Acceleration insulation: I can build the Moon cannon, now what?
This is steampunk, so assume a non-relativistic, non-quantum world (but more on that shortly).
I want a material that insulates against acceleration but not gravity.
Full explanation:
This is the material one would use to line the walls of a cannon-launched spacecraft.
Let's assume that the insulation is not perfect. It reduces the acceleration felt by occupants, and a thicker layer provides better insulation. After all, I don't need complete inability to feel acceleration, it just has to be feasible to reduce accelerations of 1000g or more to something a human can survive. I expect the not-100% protection won't matter much to the physics, just mentioning it for completeness.
I haven't determined what happens if you don't insulate all sides of a capsule, or what happens if you bore a hole in the insulation.
Note in what sense I mean "insulates against acceleration". It doesn't mean "objects inside the container cannot be accelerated". It means "objects inside the container are accelerated along with it without feeling a force from the walls". That is, the insulation (if it were perfect) causes the interior to be an inertial reference frame regardless of its motion.
Because it insulates against acceleration, it also insulates against free-fall. If you were in orbit in such a spacecraft, you could walk on the floor; that is, the direction of the Earth would feel like down. But your weight pressing on the floor must not affect the trajectory of the spacecraft; how? I want to replicate how gravity worked in From the Earth to the Moon. The crew felt gravity except at the point where the gravity of the Earth and Moon cancelled.
As that points out, occupants are not insulated against the gravity of bodies outside. I assume that the outside world is also not insulated against the gravity of objects inside.
This material doesn't make accelerating the whole spacecraft any easier. As the previous paragraph notes, the craft as a whole affects and is affected by gravity in the same way a craft of the same mass without the insulation would be. Also, the inertial mass of objects placed inside the container can still be detected from the outside.
Clarification: The material does not just damp large accelerations. You can move inside normally. That is, a force exerted by one object inside on another object inside has the same effect it normally would. Only forces exerted on the outside of the container cause the specified effects inside.
The material is passive; it does not require a power source.
What are the unintended consequences of this?
I don't want this material to permit perpetual motion. It should be valuable, but not THAT valuable. A material that insulates against gravity would allow a perpetual motion waterwheel. I've avoided that, but I expect there may be other weird ways to get there.
That is, forget about Einsteinian relativity. This does weird things relating to Galilean/Newtonian relativity.

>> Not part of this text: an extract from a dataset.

0.1163], ["Ga", 0.3333, 0.6667, 0.1163], ["Ga", 0.3333, 0.1667, 0.1163], ["Ga", 0.5, 0.5, 0.1163], ["Ga", 0.6667, 0.8333, 0.1163], ["Ga", 0.5, 0.0, 0.1163], ["Ga", 0.6667, 0.3333, 0.1163], ["Ga", 0.8333, 0.6667, 0.1163], ["Ga", 0.8333, 0.1667, 0.1163], ["N", 0.1667, 0.6667, 0.1306], ["N", 0.3333, 1.0, 0.1306], ["N", 0.1667, 0.1667, 0.1306], ["N", 0.3333, 0.5, 0.1306], ["N", 0.5, 0.8333, 0.1306], ["N", 0.5, 0.3333, 0.1306], ["N", 0.6667, 0.6667, 0.1306], ["N", 0.8333, 1.0, 0.1306], ["N", 0.6667, 0.1667, 0.1306], ["N", 0.8333, 0.5, 0.1306], ["N", 0.0, 0.8333, 0.1306], ["N", 1.0, 0.3333, 0.1306], ["Ga", 0.1667, 0.6667, 0.1744], ["Ga", 0.3333, 1.0, 0.1744], ["Ga", 0.1667, 0.1667, 0.1744], ["Ga", 0.3333, 0.5, 0.1744], ["Ga", 0.5, 0.8333, 0.1744], ["Ga", 0.5, 0.3333, 0.1744], ["Ga", 0.6667, 0.6667, 0.1744], ["Ga", 0.8333, 1.0, 0.1744], ["Ga", 0.6667, 0.1667, 0.1744], ["Ga", 0.8333, 0.5, 0.1744], ["Ga", 0.0, 0.8333, 0.1744], ["Ga", 1.0, 0.3333, 0.1744], ["N", 0.0, 0.5, 0.1887], ["N", 0.1667, 0.8333, 0.1887], ["N", 0.0, 0.0, 0.1887], ["N", 0.1667, 0.3333, 0.1887], ["N", 0.3333, 0.6667, 0.1887], ["N", 0.3333, 0.1667, 0.1887], ["N", 0.5, 0.5, 0.1887], ["N", 0.6667, 0.8333, 0.1887], ["N", 0.5, 0.0, 0.1887], ["N", 0.6667, 0.3333, 0.1887], ["N", 0.8333, 0.6667, 0.1887], ["N", 0.8333, 0.1667, 0.1887], ["Ga", 0.0, 0.5, 0.2326], ["Ga", 0.1667, 0.8333, 0.2326], ["Ga", 0.0, 0.0, 0.2326], ["Ga", 0.1667, 0.3333, 0.2326], ["Ga", 0.3333, 0.6667, 0.2326], ["Ga", 0.3333, 0.1667, 0.2326], ["Ga", 0.5, 0.5, 0.2326], ["Ga", 0.6667, 0.8333, 0.2326], ["Ga", 0.5, 0.0, 0.2326], ["Ga", 0.6667, 0.3333, 0.2326], ["Ga", 0.8333, 0.6667, 0.2326], ["Ga", 0.8333, 0.1667, 0.2326], ["N", 0.1667, 0.6667, 0.2469], ["N", 0.3333, 1.0, 0.2469], ["N", 0.1667, 0.1667, 0.2469], ["N", 0.3333, 0.5, 0.2469], ["N", 0.5, 0.8333, 0.2469], ["N", 0.5, 0.3333, 0.2469], ["N", 0.6667, 0.6667, 0.2469], ["N", 0.8333, 1.0, 0.2469], ["N", 0.6667, 0.1667, 0.2469], ["N", 0.8333, 0.5, 0.2469], ["N", 0.0, 0.8333, 0.2469], ["N", 1.0, 0.3333, 0.2469], ["H", 0.3333, 1.0, 0.2697], ["H", 0.1667, 0.1667, 0.2697], ["H", 0.3333, 0.5, 0.2697], ["H", 0.5, 0.8333, 0.2697], ["H", 0.6667, 0.6667, 0.2697], ["H", 0.6667, 0.1667, 0.2697], ["H", 0.8333, 0.5, 0.2697], ["H", 0.0, 0.8333, 0.2697], ["H", 1.0, 0.3333, 0.2697], ["O", 0.3438, 0.7068, 0.8621], ["Ta", 0.8912, 0.8663, 0.8091], ["Ta", 0.0121, 0.8581, 0.9325], ["O", 0.8661, 0.3939, 0.9097], ["O", 0.194, 0.4328, 0.8517], ["O", 0.2703, 0.028, 0.7784], ["O", 0.7747, 0.8642, 0.8453], ["O", 0.8737, 0.7337, 0.781], ["Y", 0.4763, 0.3599, 0.9271], ["Y", 0.6924, 0.1692, 0.9193], ["O", 0.4274, 0.3022, 0.7761], ["O", 0.491, 0.4885, 0.9604], ["O", 0.465, 0.646, 0.717], ["O", 0.8363, 0.8121, 0.7204], ["Y", 0.1993, 0.7981, 0.8714], ["Y", 0.8637, 0.028, 0.8831], ["O", 0.7271, 0.8565, 0.7828], ["Ta", 0.4878, 0.3321, 0.6931], ["O", 0.3397, 0.9381, 0.8354], ["O", 0.1822, 0.352, 0.6676], ["O", 0.6612, 0.3579, 0.6689], ["Ta", 0.3333, 0.9089, 0.7945], ["O", 0.1518, 0.9487, 0.7176], ["O", 0.4114, 0.3042, 0.8403], ["Ta", 0.2242, 0.1794, 0.7783], ["O", 0.9711, 0.2336, 0.9045], ["O", 0.6487, 0.851, 0.9615], ["O", 0.5464, 0.5748, 0.7971], ["O", 0.853, 0.091, 0.7451], ["O", 0.6897, 0.3712, 0.9567], ["Ta", 0.3172, 0.9833, 0.6968], ["O", 0.1623, 0.5055, 0.9072], ["Y", 0.8238, 0.0014, 0.6988], ["O", 0.077, 0.6059, 0.8459], ["O", 0.5144, 0.0159, 0.7694], ["O", 0.3254, 0.3716, 0.891], ["O", 0.0791, 0.1166, 0.8607], ["Ta", 0.7142, 0.1999, 0.8241], ["O", 0.1347, 0.2126, 0.7491], ["O", 0.0431, 0.4742, 0.7831], ["O", 0.693, 0.5171, 0.9086], ["O", 0.4886, 0.1641, 0.91], ["Ta", 0.8335, 0.4754, 0.696], ["Ta", 0.346, 0.0123, 0.9321], ["O", 0.1814, 0.9635, 0.9068], ["Ta", 0.4789, 0.8064, 0.6975], ["O", 0.4535, 0.9537, 0.6694], ["Ta", 0.838, 0.5258, 0.9326], ["Y", 0.2166, 0.5802, 0.8103], ["O", 0.4577, 0.1599, 0.7172], ["O", 0.953, 0.6431, 0.718], ["O", 0.5732, 0.2317, 0.813], ["O", 0.9574, 0.4733, 0.6688], ["Y", 0.9295, 0.5853, 0.805], ["O", 0.965, 0.9491, 0.6703], ["Ta", 0.2975, 0.4754, 0.6969], ["Ta", 0.56, 0.4237, 0.811], ["O", 0.4121, 0.7741, 0.7996], ["Y", 0.6039, 0.2542, 0.7569], ["O", 0.3604, 0.3582, 0.7161], ["Ta", 0.6885, 0.0005, 0.7684], ["Ta", 0.3505, 0.5625, 0.8847], ["O", 0.3539, 0.1637, 0.9582], ["Ta", 0.5042, 0.8259, 0.9367], ["O", 0.6351, 0.8471, 0.6705], ["O", 0.8145, 0.3451, 0.7252], ["O", 0.8526, 0.6566, 0.6691], ["O", 0.2102, 0.2974, 0.8084], ["O", 0.9811, 0.6818, 0.9081], ["O", 0.1661, 0.4672, 0.722], ["O", 0.677, 0.0126, 0.8152], ["O", 0.715, 0.5133, 0.8377], ["O", 0.8793, 0.6889, 0.9594], ["O", 0.4649, 0.6581, 0.9167], ["Y", 0.5488, 0.8083, 0.8371], ["O", 0.7037, 0.4627, 0.7793], ["O", 0.1556, 0.3456, 0.9603], ["O", 0.8709, 0.3751, 0.8266], ["O", 0.3406, 0.6495, 0.6701], ["O", 0.6451, 0.4553, 0.7191], ["O", 0.5213, 0.6161, 0.8619], ["O", 0.5076, 0.0101, 0.9569], ["O", 0.8833, 0.8596, 0.9042], ["Y", 0.9806, 0.4012, 0.8684], ["O", 0.7542, 0.1747, 0.8657], ["O", 0.3459, 0.8502, 0.7176], ["O", 0.1788, 0.8707, 0.9586], ["O", 0.853, 0.2142, 0.9569], ["O", 0.841, 0.1551, 0.6703], ["O", 0.7685, 0.2067, 0.7799], ["O", 0.6159, 0.9164, 0.7278], ["O", 0.4748, 0.465, 0.6671], ["O", 0.3585, 0.1578, 0.6682], ["O", 0.3626, 0.8676, 0.9113], ["Ta", 0.0338, 0.3678, 0.9365], ["O", 0.9528, 0.7781, 0.8376], ["Y", 0.7616, 0.6732, 0.8707], ["Y", 0.9879, 0.3239, 0.7493], ["Y", 0.681, 0.6398, 0.7536], ["O", 0.9926, 0.5018, 0.9588], ["O", 0.0027, 0.9828, 0.9588], ["O", 0.6522, 0.9584, 0.9067], ["O", 0.0433, 0.0305, 0.7987], ["Ta", 0.2361, 0.2809, 0.8512], ["Ta", 0.9782, 0.8113, 0.6976], ["O", 0.1618, 0.8543, 0.6687], ["O", 0.3528, 0.72, 0.9624], ["O", 0.1626, 0.7452, 0.7923]]}, "definitions": "The barrier for holes is the channel's valence edge less the insulator's, and that for electrons is the insulator's conduction edge less the channel's. By our own rule, the glass's valence edge passes over one filled level for every 20 anions, which in oxides usually puts it 0.2 to 0.7 eV under the highest, and with nitrogen can put it further. Its conduction edge passes over up to as many empty levels that are spread over fewer than ten atoms.", "run_times": ["r²SCAN and HSE06 on the channel's crystal (4 atoms): 11 s on 16 vCPUs (Intel Xeon).", "melt, quench and vibrations of the glass with PET-MAD, 6 runs (99 atoms): 1,060 to 2,200 s each on 4 vCPUs (AMD EPYC, Intel Xeon).", "r²SCAN relaxation of the glass in the DFT code, 6 runs (99 atoms): 220 to 513 s each on 16 vCPUs (AMD EPYC, Intel Xeon).", "levels of the glass in the DFT code, once with HSE06 and twice with dielectric-dependent PBE0, 6 runs (99 atoms): 176 to 459 s each on 16 vCPUs (AMD EPYC, Intel Xeon).", "melt and quench of the insulator on the channel with PET-MAD, 10 runs (276 atoms): 1,304 to 1,687 s each on 16 vCPUs (AMD EPYC).", "r²SCAN relaxation of the stack in the DFT code, 10 runs (366 atoms): 372 to 1,172 s each on 16 vCPUs (AMD EPYC, Intel Xeon)."]}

To restate, since I don't know if I got through: I'm looking for an interpretation of this material based on a 19th century understanding of acceleration and gravity, not a modern one. This is a world where the ether exists - not that I know exactly what that means, given that 19th century concepts of it were inconsistent and unclear. Giving something a name doesn't explain it. So I don't know whether I'm hoping for an explanation tied into the properties of ether or one that doesn't depend on them. I could express my goal as "I want something that, in a 19th century physics context, is more unobtainium than handwavium. And then I want to know the logical consequences." I know that isn't very technical.
This post was sourced from https://worldbuilding.stackexchange.com/q/11523. It is licensed under CC BY-SA 3.0.
1 answer
First, an "acceleration shield" in the true sense of the word is impossible. However, one could imagine something close to it:
The reason why acceleration affects you is that it actually doesn't affect you: When the car accelerates, you don't accelerate with the car, and therefore the car presses against you, and indirectly accelerates you that way. On the other hand, when you are directly accelerated (as in free fall), you actually do not feel any weight; indeed it is exactly free fall where you feel weightless.
So the material could simply transfer all acceleration also to anything enclosed by it. So if your capsule is accelerated with 1000g, then so is every single atom of the people inside, and therefore the acceleration is not felt by the people inside, exactly because it does affect them. In some sort, the material holds all the enclosed atoms (but of course it not really can hold them, or else any movement inside would get killed; probably the effect would need to be limited to large accelerations).
However you'll not get walking in the gravitational field during orbit that way; free fall is and remains weightless, sorry.